◆ **PROBLEM STATEMENT**: According to the Apache Pinot proposal below, which query option is set to true to enable verbose mode in V1? Please give only its name.

====== DOCUMENT PASSAGE

[I] Improve and unify explain plan [pinot]

via GitHub Fri, 22 Mar 2024 01:41:06 -0700


gortiz opened a new issue, #12696:
URL: https://github.com/apache/pinot/issues/12696

# Proposal: Multi Stage actual physical/implementation explain

Apache Pinot has some particularities that make `explain` sentences a bit
more complex than customers may be used to.
First, Pinot is a distributed database where each node may not have all the
information.
In fact that is the normal case.
For example Brokers don’t know much about the actual schema, indexes and
other important information like max, min, sorting, etc.
Second, different segments on the same table may have been created in a
different way.
For example, in the same table some segments may be sorted by a column while
others are not.
Same happens with the presence of indexes or even columns.

## Current State
In Apache Pinot 1.1.0 we have the following explains:

* In V1 (aka single stage) we have two versions:
* `explain plan for`, where the result combines the broker part with the
result of a single segment of a single server. This includes important physical
information like whether an index is being used or not. This is good enough for
most cases.
* Specifically we ask for all plans be keep only the one that:
1. The greater sorted in the following order: No matching segment <
empty < match all < any other
2. In case of a tie, we pick the one that is deeper.
* Verbose mode, which is enabled by setting the query option
`explainPlanVerbose` to true. When this is set, all unique server plans are
returned.
* In V2 (aka multi stage) we have the following versions:
* `explain implementation for`, which returns some kind of physical plan.
The returned plan is different from the one returned in V1. Not just in format
but also semantically. The plan here does not include important physical
information like whether indexes are being used or segments are being pruned.
Instead it seems to be focused on how exchanges are implemented as send and
receive mailboxes.
* `explain plan for`, which returns the logical plan. This sentence can be
decorated with:
* `AS JSON/XML/DOT`, which returns the same result but in different
formats. JSON/XML is very verbose but can be useful to deeply understand the
plan and DOT can be used to draw the plan like. See the Appendix A
* `WITH TYPE`, which does nothing
* `WITH IMPLEMENTATION`, which means to show the physical plan, but does
nothing.
* `WITHOUT IMPLEMENTATION`, which means to show the logical plan, but we
ignore it.

Notice that in V2 `explainPlanVerbose` is ignored and there is no way to get
the actual physical plan. The only way to understand whether we are using an
index or not is to extract the equivalent V1 query (which is not always
possible) and explain that query in V1, using `explainPlanVerbose` if necessary.

Also notice we have the `trace` option. When it is used, we trace how time
is being spent during query execution. When a explain query is executed with
trace enabled, what we trace is how long it takes to create the explain plan.

## Ideal state
The `explain` sentence should be homogenous in Apache Pinot. In both V1 and
V2, `explain plan` for should:
* Return the physical plan, including:
* Exchange mechanism used, if any (Queries in V1 will not contain
exchanges).
* Indexes used in the leaf stage, if any.
* Return the result in the same format. Ideally we should use the Calcite
default format (internally called TEXT). This sentence can be decorated with:
* `without implementation` to return the logical plan instead. Given there
is no concept of logical plan in V1, we can either create one simple logical
plan or return the physical plan. Alternatively we could fail in V1, but the
error must explicitly say we fail because there is no logical plan in V1.

============
====== DATA SEGMENT

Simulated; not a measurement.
{"what": "The passage of one H₂S molecule from the gas through monolayer h-BN with a triangular nine-atom hole (six B and three N) whose 9 rim atoms each carry one H.", "series": ["Gases through monolayer h-BN with a triangular nine-atom hole (six B and three N) whose 9 rim atoms each carry one H (the gas changes)", "H₂S through openings in monolayer h-BN (the opening changes)"], "method": "Plane-wave PAW DFT in VASP 6.6.1, with Gaussian smearing of 0.01 eV, and a correction of the energy for the cell's dipole. Structures, and every value that names no other method, are from r²SCAN+rVV10 on Γ alone, at its own lattice constant. Structures, paths and vibrations are on quicker settings (450 eV, coarser grids and softer datasets), and the values under energies are single points at 500 eV. At each minimum and top the next lower total moment was tried too. So was the next higher, if the free guest and the empty sheet have that much, if moments were opposed, or if the gap for turning a spin was under 1.2 eV. Where a low-lying state had two or more unpaired electrons on separate atoms, one start with those opposed was tried as well. The values of HSE06+D3(BJ), rev-vdW-DF2, RPBE+D3(0) are single points at those structures, from r²SCAN+rVV10's lowest spin state and any of another total within 0.4 eV, and not their own minima or saddles. D3 is added by the library dftd3, with no three-body term. The periodic cell is neutral, with one guest, and the sheet free-standing, with no substrate or field. Spin is collinear, with no spin–orbit coupling. Energies are static, with no zero-point or thermal terms, except where they say so.", "search": "The learned potential PET-MAD-S 1.6 proposed the structures. It relaxed the gas from 36 random places and turns within the sheet, each at a fixed height and within 3.1 Å of the defect's middle, and from ten above it. From 2 of the lowest of those in which the gas and the sheet stayed whole, it pulled the gas out to both sides, which gave 2 whole ways through. r²SCAN+rVV10 followed the lowest from end to end, by our own optimiser: each image was relaxed across the path, with a spring to its proposed place, and the saddles of any highest humps were then converged with no spring. A saddle's order was tested only in the gas's own vibrations. Minima were relaxed in r²SCAN+rVV10 with every atom free and the cell fixed. No way was tried on which the gas comes out in pieces or changes atoms with the sheet, and reactions weren't searched for, so a lower route or minimum may exist.", "lab_check": "This kind missed three of its five marks against measurements, in r²SCAN+rVV10, though a few of the cases hadn't yet ended. The barriers out of bilayer silica's cage for Ar, Kr and Xe are 1% under, 11% over and 22% over those that we infer from release temperatures on Ru (Zhong et al., Adv. Funct. Mater. 29, 1806583), so their rise from Ar to Xe is 57% too steep. Eight wells on graphene are 19% deeper in all than values scaled from graphite's, and neon's twice as deep. Two wells' heights are within 4%, and nine perfect sheets' rates are under the measured limits. We found no measured barrier for a known vacancy, boundary or hole, so those are unchecked.", "known_errors": "The search can miss a lower path or minimum. Eight random cases were searched again, harder and from another seed: seven gave the same within 2 meV, and one a top 16% higher. In cells 1.8 times as large, three cases on graphene and h-BN had tops and wells within 7%. The other functionals are at the main one's lattice constant, so part of their spread is strain. In graphene and h-BN, RPBE gains about 0.8 eV for each Å by which the sheet's bonds lengthen in all, which can be most of a low barrier, and rev-vdW-DF2 a third of that. On the chalcogenides that turns the relaxations' noise into up to 0.01 eV, or all of helium's well.", "definitions": "Energies count from the free, relaxed gas and the empty sheet, unless they say otherwise. The path runs from above the sheet to below it. A height is that of the gas's centre of mass over the sheet's middle plane, as that lies about the opening. A well is a minimum in which the gas is whole, and none of its atoms lies within 1.2 times their covalent radii's sum of one of the sheet's. A minimum that fails that test counts as bonded, but for a noble gas's. The energy that is simply called the well's is that of the lowest before the path's first hump, or where the faces are alike, of any deeper one after its last, whose mirror image would come first. One within the opening is any between the first and last humps, and can lie outside the sheet. The contacts are the shortest, and the tightest for the atoms' covalent radii. The widening is the mean move, away from the gas and within the sheet's plane, of the sheet's atoms in those tightest contacts. A tilt is the angle of the line from its S to the mean of its H from the upward normal.", "empty_sheet": {"cell": "B42N45H9", "lattice_constant_A": 2.498, "faces_are_alike": true, "widest_straight_channel_radius_to_the_nuclei_A": 2.01, "buckling_A": 2.07, "cell_moment_muB": 0, "gap_between_the_cells_levels_at_Γ_eV": {"r²SCAN+rVV10": 4.73, "HSE06+D3(BJ)": 5.16}, "about": "This is the lowest form that was found from starts near the plain cut. One whose atoms have hopped to other sites could be lower.", "largest_move_as_the_opening_relaxed_A": 2.0}, "free_gas": {"bonds_A": ["S–H 1.340", "S–H 1.340"], "moment_muB": 0}, "outcome": "In r²SCAN+rVV10 the top lies under the free gas, so it's a barrier only to a molecule that has settled in a well.", "energies": {"top_over_the_free_gas_eV": {"r²SCAN+rVV10": -0.008, "HSE06+D3(BJ)": 0.023, "rev-vdW-DF2": 0.025, "RPBE+D3(0)": -0.03}, "well_over_the_free_gas_eV": {"r²SCAN+rVV10": -0.34, "HSE06+D3(BJ)": -0.36, "rev-vdW-DF2": -0.33, "RPBE+D3(0)": -0.36}, "top_over_the_well_eV": {"r²SCAN+rVV10": 0.33, "HSE06+D3(BJ)": 0.39, "rev-vdW-DF2": 0.35, "RPBE+D3(0)": 0.33}}, "agreement": {"top_over_the_free_gas": "The 4 functionals span 0.055 eV, and differ in sign.", "well_over_the_free_gas": "The 4 functionals span 0.030 eV (9% of r²SCAN+rVV10's value), and agree on the sign.", "note": "At the top the sheet's bonds are 0.08 Å longer in all than when it is empty. By a fit across our cases, that alone lowers RPBE+D3(0)'s value by about 0.1 eV, as the sheet isn't at its own lattice constant, so the spread here isn't that of the fully relaxed methods."}, "the_gas's_vibrations_per_cm": {"about": "Harmonic, with the sheet held still, and negative where imaginary. Those under about 100 are within the noise.", "free": [1201, 2704, 2717], "at_the_top": [95, 129, 151, 305, 348, 1189, 2680, 2684], "along_the_path": -41}, "what_zero_point_energy_would_add_to_the_top_eV": 0.059, "well_before_the_top": {"height_A": 1.85, "from_the_axis_A": 0.95, "tilt_degrees": 108, "own_bonds_A": ["S–H 1.341", "S–H 1.347"], "closest_contacts_A": ["H to N 2.37", "S to H 2.79", "S to H 2.99", "H to B 2.78"], "bader_charge_e": 0.0, "largest_move_of_a_sheet_atom_A": 0.06, "cell_moment_muB": 0, "gap_between_the_cells_levels_at_Γ_eV": {"r²SCAN+rVV10": 4.77, "HSE06+D3(BJ)": 5.33}}, "top_of_the_path": {"height_A": -0.13, "from_the_axis_A": 0.33, "tilt_degrees": 104, "own_bonds_A": ["S–H 1.342", "S–H 1.342"], "closest_contacts_A": ["H to H 2.00", "H to H 2.16", "H to H 2.27", "H to H 2.30", "S to H 2.31", "S to H 2.51", "S to H 2.62"], "bader_charge_e": 0.01, "widening_A": 0.09, "largest_move_of_a_sheet_atom_A": 0.62, "cell_moment_muB": 0, "gap_between_the_cells_levels_at_Γ_eV": {"r²SCAN+rVV10": 4.57, "HSE06+D3(BJ)": 5.38}, "energy_of_deforming_the_sheet_alone_eV": 0.11}, "path": {"about": "In r²SCAN+rVV10 on the quicker settings, with the smearing's entropy. Here energies count from the first image, in which the gas is already near the sheet, at about -0.06 eV from the free gas. The images include the saddles that were climbed. The others are only roughly relaxed, on springs, and can lie a few per cent over those. Of two humps that mirror each other only one was climbed.", "images_height_A": [5.11, 4.37, 3.61, 3.22, 2.94, 2.65, 2.31, 2.04, 1.8, 1.21, 0.67, -0.13, -1.01, -1.49, -1.95, -2.33, -2.58, -2.88, -3.2, -3.61, -4.36, -5.11], "images_eV": [0.0, -0.06, -0.15, -0.18, -0.19, -0.2, -0.23, -0.26, -0.16, -0.16, -0.06, 0.05, -0.17, -0.27, -0.27, -0.23, -0.2, -0.2, -0.18, -0.15, -0.06, 0.0], "images_tilt_degrees": [113, 113, 113, 117, 123, 129, 128, 125, 130, 100, 100, 104, 97, 98, 76, 55, 49, 56, 61, 62, 64, 62], "saddles": [{"height_A": -0.13, "eV": 0.05}]}, "structures": {"about": "Cartesian positions in Å, from r²SCAN+rVV10, of the guest and then of 30 of the sheet's atoms about its way.", "cell": [[14.99, 8.654, 0.0], [-14.99, 8.654, 0.0], [0.0, 0.0, 14.0]], "empty": ["B 3.84 -0.76 -0.88", "N 3.90 0.67 -1.01", "N -2.50 2.95 -0.01", "B -1.25 3.63 0.02", "N 0.00 2.94 0.02", "B 1.25 3.63 0.01", "N 2.50 2.95 0.03", "N -3.78 -3.62 0.42", "B -1.25 -5.03 0.27", "B -2.56 -2.91 0.72", "N -1.32 -3.64 0.64", "B 1.25 -5.03 -0.27", "N 1.32 -3.64 -0.65", "B 2.55 -2.91 -0.72", "N 3.78 -3.62 -0.43", "N 2.63 -1.51 -1.04", "N -5.05 -1.46 0.51", "B -3.84 -0.76 0.88", "N -2.63 -1.51 1.04", "B -5.04 1.44 0.58", "N -3.91 0.66 1.02", "H -0.46 -3.17 0.88", "H -1.78 -1.03 1.28", "H -3.10 1.16 1.38", "H -2.51 1.96 -0.18", "H 0.00 1.93 0.02", "H 2.51 1.96 0.20", "H 3.10 1.16 -1.37", "H 1.78 -1.02 -1.28", "H 0.46 -3.17 -0.88"], "well_before_the_top": ["S 0.86 -0.31 1.86", "H 1.43 0.87 2.13", "H 1.83 -0.68 1.01", "B 3.85 -0.76 -0.90", "N 3.90 0.66 -1.02", "N -2.50 2.95 0.00", "B -1.25 3.63 0.03", "N 0.00 2.94 0.03", "B 1.24 3.63 0.02", "N 2.50 2.95 0.03", "N -3.79 -3.61 0.42", "B -1.25 -5.03 0.26", "B -2.55 -2.91 0.70", "N -1.32 -3.64 0.63", "B 1.25 -5.03 -0.28", "N 1.32 -3.64 -0.66", "B 2.56 -2.92 -0.74", "N 3.79 -3.62 -0.44", "N 2.63 -1.52 -1.05", "N -5.05 -1.46 0.52", "B -3.84 -0.76 0.87", "N -2.62 -1.51 1.01", "B -5.04 1.44 0.59", "N -3.91 0.66 1.02", "H -0.46 -3.17 0.87", "H -1.77 -1.01 1.22", "H -3.10 1.15 1.37", "H -2.50 1.96 -0.16", "H 0.00 1.93 0.08", "H 2.50 1.95 0.16", "H 3.10 1.16 -1.39", "H 1.79 -1.03 -1.33", "H 0.46 -3.17 -0.89"], "top_of_the_path": ["S -0.10 -0.27 -0.20", "H -1.36 0.16 -0.32", "H -0.48 -1.51 -0.53", "B 3.88 -0.79 -0.98", "N 3.95 0.63 -1.16", "N -2.51 2.96 -0.12", "B -1.26 3.66 -0.19", "N -0.02 2.99 -0.39", "B 1.23 3.66 -0.30", "N 2.47 2.96 -0.31", "N -3.80 -3.62 0.53", "B -1.26 -5.02 0.34", "B -2.59 -2.93 0.88", "N -1.34 -3.64 0.75", "B 1.26 -5.02 -0.22", "N 1.34 -3.65 -0.65", "B 2.58 -2.93 -0.76", "N 3.80 -3.62 -0.38", "N 2.69 -1.57 -1.19", "N -5.06 -1.47 0.62", "B -3.86 -0.78 1.02", "N -2.69 -1.56 1.29", "B -5.03 1.43 0.63", "N -3.89 0.66 1.05", "H -0.48 -3.18 1.01", "H -1.84 -1.08 1.57", "H -3.08 1.15 1.40", "H -2.54 1.97 -0.30", "H -0.01 2.00 -0.60", "H 2.45 1.96 -0.19", "H 3.17 1.10 -1.59", "H 1.87 -1.09 -1.54", "H 0.48 -3.22 -0.94"]}, "run_times": ["r²SCAN+rVV10 relaxations of the perfect sheet's unit in VASP, at eight lattice constants (2 atoms): 412 s on 8 vCPUs (AMD EPYC).", "starting structures, relaxed by the learned potential PET-MAD-S 1.6, 2 runs (96 atoms): 79 to 372 s each on 4 vCPUs (AMD EPYC, Intel Xeon).", "r²SCAN+rVV10 relaxation in VASP, with any trials of other spin states, 9 runs (96 to 99 atoms): 611 to 5,941 s each on 16 vCPUs (AMD EPYC, Intel Xeon).", "r²SCAN+rVV10 relaxation in VASP, with any trials of other spin states (3 atoms): 152 s on 8 vCPUs (AMD EPYC).", "a search for resting places and paths, by the learned potential PET-MAD-S 1.6 (99 atoms): 1,195 s on 8 vCPUs (AMD EPYC).", "r²SCAN+rVV10 relaxation of one image across its path, in VASP, 23 runs (99 atoms): 325 to 776 s each on 16 vCPUs (AMD EPYC, Intel Xeon).", "r²SCAN+rVV10 search for a saddle in VASP, with the guest's vibrations and any trials of other spin states there (99 atoms): 6,504 s on 16 vCPUs (AMD EPYC).", "single points in VASP, with any trials of other spin states, by r²SCAN+rVV10, rev-vdW-DF2, RPBE+D3(0), 3 runs (96 to 99 atoms): 693 to 1,190 s each on 16 vCPUs (AMD EPYC, Intel Xeon).", "single points in VASP, with any trials of other spin states, by r²SCAN+rVV10, HSE06+D3(BJ), 3 runs (96 to 99 atoms): 416 to 663 s each on 32 vCPUs (AMD EPYC).", "single points in VASP, with any trials of other spin states, by r²SCAN+rVV10 (96 atoms): 278 s on 16 vCPUs (AMD EPYC).", "the guest's vibrations by finite differences, in r²SCAN+rVV10, in VASP (3 atoms): 660 s on 8 vCPUs (AMD EPYC).", "single points in VASP, with any trials of other spin states, by r²SCAN+rVV10, rev-vdW-DF2, RPBE+D3(0) (3 atoms): 217 s on 8 vCPUs (AMD EPYC).", "single points in VASP, with any trials of other spin states, by r²SCAN+rVV10, HSE06+D3(BJ) (3 atoms): 157 s on 8 vCPUs (AMD EPYC).", "single points in VASP, with any trials of other spin states, by r²SCAN+rVV10 (3 atoms): 59 s on 8 vCPUs (AMD EPYC)."]}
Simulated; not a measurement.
{"material": "amorphous Al₀.₅Ga₀.₅O₁.₀₉N₀.₂₇ on Ge", "family": "amorphous insulators on silicon, germanium and other cubic channels", "design": {"channel": "Ge", "host": "Al", "guest": "Ga", "share": 0.5, "nitrogen": 0.2}, "what": "one periodic stack of amorphous Al₀.₅Ga₀.₅O₁.₀₉N₀.₂₇ and Ge(001), with two interfaces", "formula": "Al34Ga34Ge88N22O85", "method": "A stack is periodic, with two abrupt interfaces on Ge(001), and has no native oxide, interlayer, hydrogen or fixed charge. The insulator has just enough extra anions to take the electrons of the faces' cut bonds. The insulator was melted and quenched between the faces by the learned potential PET-MAD, with every mass set to 25 u, under restraints that keep the channel whole, its back bonds free of anions, the anions apart and the film unpolarised. Then r²SCAN relaxed it for up to about eight steps at one k-point, with the channel's inner planes held, and lined up the two sides by the potentials at their atoms. The insulator's edges are medians over 6 cells of the glass alone, which PET-MAD quenched and r²SCAN relaxed. They are from PBE0 with 1/ε∞ of exact exchange, in one snapshot of PET-MAD's zero-point and 300 K vibrations. The channel's edges are HSE06's at r²SCAN's lattice, with the valence edge raised as spin–orbit coupling raises r²SCAN's. The code is our DFT code, but for the channel's lattice and spin–orbit shift and the glass's ε∞, which are VASP's.", "check_against_measurements": {"summary": "This method failed its check, against internal photoemission from one group on 12 channels and photoemission from seven groups on silicon. Between channels, a change in the insulator's conduction edge over the channel's valence edge was 0.68 eV off (root mean square), where 0.5 was allowed and predicting no change gives 0.70. A change of insulator was 0.69 eV off for electrons, against 0.64, and 0.87 for holes, against 0.92. Without silica, both were about twice as far off as predicting no change. Against internal photoemission, the conduction edges of insulators other than silica lay 0.5 eV too low on silicon, on average, and 0.5 eV too high on germanium. Barriers for holes were 0.7 eV too high on average, and Al₂O₃'s and HfO₂'s on silicon 0.9 to 2.3 eV too high. Nine of the alloy channels weren't compared, SiGe among them. The channel's gap, which the barrier for electrons subtracts, is unchecked, as are the density, the permittivity and the bonds.", "properties": {}}, "caveats": ["The potential feels no long-range field, and it sets where the ions near the interface end up, and so the interface's dipole. Melting eight pairs again in r²SCAN moved their mean barriers by up to 0.7 eV, and the standard errors leave that out.", "A stack has a gap if r²SCAN gives it over 0.3 eV at its one k-point. The others are averaged in, and the mean is unsound if they are the majority.", "By our own rule, a cell is partly crystallised if its cations' strongest Bragg peak is over half a perfect crystal's. Glassy ones have 0.15 to 0.4 of it, and some lie between.", "The hybrid's gaps of these glasses can miss those of real films by about 2 eV either way. Silica's is 9.9 eV against a measured 8.9 (Afanas'ev and Stesmans, 2000)."], "against_photoemission": "This very pair wasn't compared. In the check's Al₂O₃ on Ge, the insulator's conduction edge over the channel's valence edge is 0.58 eV above one group's measured value, and the barrier for holes is 0.48 eV above what follows from that group's gap of the insulator. Nitrogen moves the valence edge, and this design may miss by another amount.", "this_stack": {"electron_barrier_ev": 0.25, "hole_barrier_ev": 3.994, "r2scan_gap_at_one_k_point_ev": 0.283}, "mean_of_all_stacks": {"electron_barrier_ev": 0.91, "hole_barrier_ev": 3.332, "percent_with_a_gap": 70.0}, "partly_crystallised": false, "strongest_bragg_peak_of_the_cations": 0.183, "mean_atom_of_the_channel_faces": {"bonds_to_insulator_anions": 2.0, "bonds_to_insulator_cations": 0.25, "bonds_along_the_face": 0.0, "share_with_under_four_bonds": 0.0}, "largest_force_left_ev_angstrom": 0.189, "quench_ps": 14.4, "structure_from_learned_potential": {"lattice_angstrom": [[11.361, 0.0, 0.0], [0.0, 11.361, 0.0], [0.0, 0.0, 33.791]], "sites_fractional": [["Ge", 0.0318, 0.04, 0.4229], ["Ge", 0.2422, 0.2403, 0.4152], ["Ge", 0.0435, 0.5247, 0.4136], ["Ge", 0.2477, 0.7375, 0.425], ["Ge", 0.5271, 0.0228, 0.4197], ["Ge", 0.7355, 0.2295, 0.4221], ["Ge", 0.5267, 0.5277, 0.427], ["Ge", 0.7531, 0.714, 0.4279], ["Ge", 0.1416, 0.3814, 0.3725], ["Ge", 0.3903, 0.1288, 0.3766], ["Ge", 0.1343, 0.8845, 0.3833], ["Ge", 0.3899,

============

◆ **WRITTEN RESPONSE**: `explainPlanVerbose`